Still randomly rebooting for me with browser closed and no Artnet data being sent to it. Seems to be about every 8-12 hours. The only thing I've noticed is the heap size seems to go up and down but never runs out.

aggie81 commented 2 years ago

Just got back to trying ESPixelStick v4.0-beta4 on ESPixelStick Ver 3 HW, Seems to be running better than beta3, but beta4 still also randomly reboots, usually when accessing the the Web UI and changing parameters on the Device Setup page. Once setup (DDP mode), I have been able to send sequence data directly from xLights to a 150 pixel string for at least 4 hours now with no reboots, with the web UI open at the Home page to monitor uptime. As long as I am not changing parameters in the Web UI it seems to be fairly stable so far just receiving DDP data.

MartinMueller2003 commented 2 years ago

ESP8266 has far less ram available than the ESP32 implementation. This causes the Web UI to occasionally starve the rest of the system and that causes crashes.

aggie81 commented 2 years ago

Can there be a work around for V4 and ESP8266 HW? Ver 3.2 and the latest WLED 0.12.0 both seem to run solid on the ESP8266 in my testing.

forkineye commented 2 years ago

We've been trying to get to the core of the issue. It started happening during the re-factor from 3.2 to 4.0 and is what has been keeping 4.0 from becoming a "stable" release and is related the webserver library and underlying asynctcp code that is being used.

onewithhammer commented 2 years ago

Shelby / Martin - Have you tired to remove the Arduino JSON Library and all references. When I was developing this project (https://github.com/onewithhammer/ESP8266-MyWidget-Demo) I was having the similar results with exceptions and was pulling my hair out until I remove this library and all references.
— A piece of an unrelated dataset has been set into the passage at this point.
Calculated properties

With TASK, we obtain for a sheet of CoAsO4 (C2/m) (2 layers) an electron affinity χ of 5.67 eV.

With DFT-PBEsol, we obtain for the LuTlPo2(11-20) surface (R-3m) (8.8 Å film) an electron affinity χ of 3.43 eV.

See my notes from the project: I originally tried to send / receive JSON messages using the popular Arduino JSON Library ArduinoJson but I couldn't make it stable. I kept getting exceptions happening in various places, while stress testing (calling GET heap repeatively), so I eventually removed the ArduinoJson library and references. I converted all Web Services messages to send/receive text messages. I also converted files to save as text files (cfg.txt) instead of JSON.
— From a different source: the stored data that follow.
Calculated properties

Cs₃CrF₇ in Pbam was studied in r2SCAN+U, where its valence-band effective DOS at 300 K equals 1.6e+21 per cm³, its separation of the two highest valence bands in the VBM spin channel equals 0.00 eV and its ΔE to VB top of opposite spin equals 0.00 eV.

Within r2SCAN+rVV10, KLiNpCl₅ in C2/c is found to have a valence-band effective DOS at 300 K of 4.2e+20 per cm³, a separation of the two highest valence bands in the VBM spin channel of 0.00 eV and a ΔE to VB top of opposite spin of 2.89 eV.

Within r2SCAN, Ce₂CdZnAs₂O₂ in P4̄m2 is found to have a valence-band effective DOS at 300 K of 9.8e+20 per cm³, a separation of the two highest valence bands in the VBM spin channel of 0.00 eV and a ΔE to VB top of opposite spin of 0.75 eV.

Within r2SCAN+rVV10, Na₃Ce₂PuTe₆ in C2/m is found to have a valence-band effective DOS at 300 K of 1.5e+21 per cm³, a separation of the two highest valence bands in the VBM spin channel of 0.00 eV and a ΔE to VB top of opposite spin of 0.80 eV.

Within r2SCAN+U, CoV₃(PO₄)₄ in P1 is found to have a valence-band effective DOS at 300 K of 3.3e+20 per cm³, a separation of the two highest valence bands in the VBM spin channel of 0.08 eV and a ΔE to VB top of opposite spin of 1.02 eV.

CuCdCl4·4H2O in P-1 was studied in r2SCAN+rVV10, where its valence-band effective DOS at 300 K equals 3.7e+20 per cm³ and its separation of the two highest valence bands in the VBM spin channel equals 0.16 eV.

Within r2SCAN+U, Li₆FeO₄ in P4₂/nmc is found to have a valence-band effective DOS at 300 K of 3.9e+20 per cm³, a separation of the two highest valence bands in the VBM spin channel of 0.00 eV and a ΔE to VB top of opposite spin of 1.39 eV.

Within r2SCAN+rVV10, CeSCl in Pbca is found to have a valence-band effective DOS at 300 K of 2e+20 per cm³, a separation of the two highest valence bands in the VBM spin channel of 0.00 eV and a ΔE to VB top of opposite spin of 1.59 eV.

TlInUCl₆ in P3̄1c was studied in r2SCAN+U, where its valence-band effective DOS at 300 K equals 2.3e+19 per cm³, its separation of the two highest valence bands in the VBM spin channel equals 0.00 eV and its ΔE to VB top of opposite spin equals 0.52 eV.

Within r2SCAN+rVV10, KSr₂NpBr₈ in P2/m is found to have a valence-band effective DOS at 300 K of 4.9e+20 per cm³, a separation of the two highest valence bands in the VBM spin channel of 0.05 eV and a ΔE to VB top of opposite spin of 1.68 eV.

Within r2SCAN+U, CrNbVO₆ in P4₂nm is found to have a valence-band effective DOS at 300 K of 6.1e+20 per cm³, a separation of the two highest valence bands in the VBM spin channel of 0.00 eV and a ΔE to VB top of opposite spin of 0.75 eV.

Within r2SCAN+U, K₃Mg₂MnF₉ in P3̄m1 is found to have a valence-band effective DOS at 300 K of 2.3e+21 per cm³, a separation of the two highest valence bands in the VBM spin channel of 0.00 eV and a ΔE to VB top of opposite spin of 2.88 eV.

This may not be the issue but I can tell you I struggled to get my project stable until I removed this library.

MartinMueller2003 commented 2 years ago

Reading and displaying config information does not use any ArduinoJson functions. It reads the files directly from the SD card into a buffer and sends that information. ArduinoJson is used to build and send status for the home page and to process configuration updates. In other words very minimal interactions done is json. I most often see the crash on moving from one page to another and the issue is worse as ram is used up. Analysis of the crashes shows most of them are in the TCP processing stage where the system is trying to allocate buffers. I have taken great care to make sure ArduinoJson has released all resources prior to interacting with the web server.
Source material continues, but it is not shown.